Bud Williams Stockmanship and Livestock Marketing

Learn all about it here!


Bud Williams Stockmanship
Eunice Williams
883 E 505th Road
Aldrich, MO 65601

Where are the “Fourlegged Chainsaws”

Question: . . . . Seems as if you are answering a lot of questions about training Stockdogs and you seem to be very knowledgeable as to training techniques and different Cowdog-breeds, so I was hoping you could maybe shed some light on an issue that has been bugging me for several years now. Back in the day I held a job with a very large yearling outfit on the Laramie plains of Wy, of course all of us were always looking for the dog that could travel longer, gather better and get his point across to those obnoxious yearlings without tiring, so somebody gave me . . . . number, and told me he had some BorderCollie-Pitbull cross dogs that were just the ticket. So, I calls the guy and he happened to have some pups, I met him in Green River and he sure enough seem to be a real nice guy and had a lot of wild stories to tell about his years gathering wild cattle and how incredibly tough his dogs were. Anyway, the pup developed to be a beautiful dog, very loyal, built just right, but a total 0 when it came to either gather cattle or to being tough enough to at least dog-break yearlings in the corrals. I don´t ever expected this pup to do anything until I turned him loose on some sheep when he was about 6 months old, even though there were other pups along that were having a blast tearing up them sheep, my . . . pup seem very content running around eating crap. He improved a little when he got older, but not a lot. So . . ., being a man of his word gave me another pup, which turned out even worse than the first one. Two other guys that I know got pups from him and neither of those didn´t do anything with cattle, actually they were both pretty yellow. Now, get me right please, I don´t want you guys to knock Mr. . . ., for I still like the guy, I just want to know if he ever had those “fourlegged chainsaws” he used to tell me about. Anymore, I came to the conclusion that I prefer my Duvall Kelpies, for they do a pretty darn nice job, but I just wanted to know your opinion about those . . . . dogs, maybe this won’t bug me anymore.

Answer:     I’m sorry to say that Bud passed away last week. He and I have worked dogs together for a lot of years so maybe I can answer you the way I know that he would have.

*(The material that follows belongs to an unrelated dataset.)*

3.846], [-1.923, 8.159, 3.846], [-5.77, 8.159, 3.846], [-9.616, 13.599, 3.846], [-1.923, 2.72, 3.846], [-5.748, 12.228, 5.811], [-1.931, 6.855, 5.816], [-5.778, 6.823, 5.805], [-9.615, 12.195, 5.734], [1.916, 6.802, 5.754], [-7.678, 10.85, 5.806], [-3.845, 5.473, 5.757], [-3.84, 10.863, 5.798], [-11.549, 10.874, 5.708], [-0.019, 5.467, 5.751], [-7.672, 14.82, 7.487], [-1.926, 2.754, 7.645], [0.006, 4.077, 7.637], [1.898, 2.691, 7.616], [-3.836, 4.148, 7.693], [-1.929, 8.241, 7.766], [-5.776, 8.153, 7.774], [-7.696, 9.533, 7.786], [-3.888, 9.566, 7.78], [-5.732, 13.53, 7.798], [-7.729, 16.173, 9.311], [0.029, 5.494, 9.503], [1.976, 6.776, 9.517], [-9.707, 12.161, 9.491], [-3.785, 5.523, 9.616], [-1.845, 6.872, 9.689], [-5.774, 6.81, 9.74], [-7.723, 10.925, 9.733], [-3.897, 10.886, 9.806], [-5.816, 12.334, 9.908], [-7.529, 14.934, 11.252], [-3.551, 3.997, 11.372], [-1.524, 2.699, 11.401], [1.049, 2.249, 11.481], [0.018, 4.526, 11.626], [-3.602, 9.361, 11.666], [-7.907, 9.602, 11.68], [-1.599, 8.061, 11.764], [-6.248, 7.896, 11.827], [-5.838, 13.528, 11.978], [3.246, 6.1, 12.261], [-3.81, 11.561, 12.643], [2.077, 3.957, 12.729], [-1.964, 5.067, 12.858], [-6.332, 11.343, 13.74], [-4.972, 8.812, 13.669], [-8.685, 10.093, 13.94], [-10.1, 12.49, 14.217], [-1.212, 7.374, 14.087], [-2.505, 2.803, 14.175], [-2.439, 9.842, 14.187], [2.789, 5.932, 14.536], [-3.741, 6.461, 14.495], [-7.244, 14.483, 14.58], [0.223, 5.036, 14.663], [-7.353, 7.892, 14.701], [-4.398, 10.832, 15.75], [-7.991, 12.156, 15.815], [-4.285, 4.031, 15.852], [-0.434, 2.729, 15.928], [-8.757, 9.934, 17.074], [-4.945, 8.595, 17.054], [2.756, 5.838, 17.25], [-1.12, 7.139, 17.013], [-7.391, 14.351, 17.355], [-7.417, 7.551, 17.374], [0.262, 4.806, 17.443], [-3.631, 6.225, 17.309], [-6.039, 11.974, 17.65], [-2.276, 10.617, 17.58], [1.685, 2.44, 17.628], [-2.273, 3.847, 17.657], [-10.536, 10.994, 18.924], [-6.701, 9.663, 18.94], [0.893, 6.958, 18.91], [-2.886, 8.311, 18.864], [-7.448, 14.164, 20.169], [-7.342, 7.375, 20.173], [0.184, 4.64, 20.184], [-3.556, 6.04, 20.154], [1.606, 2.283, 20.381], [-6.015, 11.811, 20.414], [-2.296, 3.656, 20.398], [-2.198, 10.461, 20.34], [-8.502, 10.842, 20.753], [-4.662, 9.425, 20.785], [-0.889, 1.265, 20.697], [-0.893, 7.99, 20.768]]}}], "notes_on_the_results": {"notes": ["in its cell the two crystals have mixed, so the interface isn't abrupt: the barrier there is that of the mixed layer found, and not of the contact's own crystal and face, and the interface energy includes the heat of that reaction, as far as this thin cell and short search let it go", "the search could add or remove atoms at the chemical potentials given, as if from a reservoir, and the interface energy includes what that gained; had the two crystals been their only source, with pure elements left over, the same cells would give 0.88 J/m², or less if those elements reacted in turn"]}, "run_times": ["structure search with the learned potential PET-MAD (198 atoms): 583 s on 16 vCPUs (Intel Xeon).", "r²SCAN relaxation in our DFT code (198 atoms): 327 s on 16 vCPUs (AMD EPYC).", "r²SCAN single point in our DFT code (198 atoms): 837 s on 16 vCPUs (AMD EPYC)."]}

"ωB97M-V": -0.68, "spread": "0.30 eV (45%)"}, "reaction_energy_with_the_by_product_in_the_gas_eV": {"r²SCAN+rVV10": -1.2, "rev-vdW-DF2": -1.11, "optB88-vdW": -1.33, "HSE06-D3(BJ)": -1.29, "ωB97M-V": -1.23, "spread": "0.22 eV (18%)"}, "desorption_barrier_of_the_by_product_eV": "The products lie under 0.1 eV higher apart than where the path ended, which may be a strained state.", "vibrations": "calculated and estimated", "log10_prefactor_per_second_at_250_C": 11.9}, "log10_rate_of_the_fastest_reaction_per_site_per_second": {"r²SCAN+rVV10": [3.3, 2.2, 1.4], "rev-vdW-DF2": [2.2, 1.3, 0.6], "optB88-vdW": [3.4, 4.1, 3.1], "HSE06-D3(BJ)": [2.9, 2.1, 1.4], "ωB97M-V": [3.6, 2.4, 1.6], "spread": [1.4, 2.8, 2.5]}, "other_reactions": [{"equation": "SiMe₂(nBu)(NMe₂) → SiC₈H₂₁N(H)*, with what it took from the face in brackets", "doubts": ["Some of these results are doubtful; see the notes after them."], "r²SCAN+rVV10": {"top_eV": -0.83, "reaction_energy_eV": -1.52}, "notes_on_the_results": {"doubts": ["At 250 °C its product mostly falls back.", "Its saddle is very loose, or another motion's."]}}]}}, "inhibitor_layers": {"Cu(111)": {"form": "a layer of SiC₈H₂₀N from SiMe₂(nBu)(NMe₂), held by C–Cu and N–Cu bonds (SiMe₂(nBu)(NMe₂) → SiC₈H₂₀N* + ½ H₂)", "molecules_in_the_cell": 2, "molecules_per_nm2": 1.3, "height_Å": 5.4, "bonds_to_the_face": {"C–Cu": {"for_each_molecule": 3.0, "mean_Å": 2.25}, "N–Cu": {"for_each_molecule": 1.0, "mean_Å": 2.27}}, "share_of_the_face_hidden_from_above": 0.78, "widest_opening_from_above_Å": 4.0, "widest_opening_with_one_missing_Å": 6.5, "energy_of_adding_the_first_eV": {"r²SCAN+rVV10": -0.7, "rev-vdW-DF2": -0.22, "optB88-vdW": -0.32, "spread": "0.48 eV (69%)"}, "energy_of_adding_the_last_eV": {"r²SCAN+rVV10": -0.72, "rev-vdW-DF2": -0.31, "optB88-vdW": -0.53, "spread": "0.41 eV (57%)"}, "energy_of_adding_one_more_than_our_cut_off_eV": {"r²SCAN+rVV10": 0.2, "rev-vdW-DF2": 0.43, "optB88-vdW": 0.25, "spread": "0.23 eV (115%)"}}, "SiO₂": {"form": "a layer of SiC₆H₁₅ from SiMe₂(nBu)(NMe₂), held by Si–O bonds, in place of some of the face's H (SiMe₂(nBu)(NMe₂) + H* → SiC₆H₁₅* + C₂H₇N)", "molecules_in_the_cell": 3, "molecules_per_nm2": 2.1, "height_Å": 4.3,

We’ve never seen . . . . dogs work so I don’t really have an opinion about that. We have never been interested in breeding Pit Bull into a cowdog hoping to get more bite. That’s like breeding your Angus cow to a Jersey bull to get more milk in your beef herd. What’s to say that you don’t get the conformation of the Jersey and the milking ability of the Angus?

We have never had any problem finding tough cowdogs within the breed, though they are getting harder and harder to find. People are more interested in a “trainable” dog than a tough dog. Tough and hard-headed seem to go together. I do know that just having a lot of bite doesn’t always get the job done and we’ve never been interested in a “four legged chainsaw.” They usually make a cow even more protective of her calf, actually causing her to be more of a dog-fighter. A cow is usually afraid to turn her back on this kind of a dog in order to go back to the herd.

When we were in Canada, because of the problem of keeping water for the cattle in the winter time we used the same pasture for two bunches of cattle. One bunch had the water all day, the other bunch had it all night. Every morning in the winter we had to move 800-900 yearlings off of the straw bed and put them in the “water pasture.” At minus 40 degrees the cattle are reluctant to get up and move off of their cozy bed. Without a dog it would take two people several minutes to get them up. You practically had to boot each individual animal. It would take two of our Border Collies about the same amount of time. They had to work their little tails off to get them up and going. If we sent “Tuffy,” a Kelpie that we had at that time, the cattle started standing up as soon as they saw him coming. Tuffy never used anymore force than was absolutely necessary but he had “presence,” which we consider more valuable in a cowdog than a lot of “bite.” I’m not making a case for Kelpies. We’ve had Border Collies and McNabs and some dogs whose breeding was a complete mystery that had just as much presence as Tuffy, just not when we were in Canada.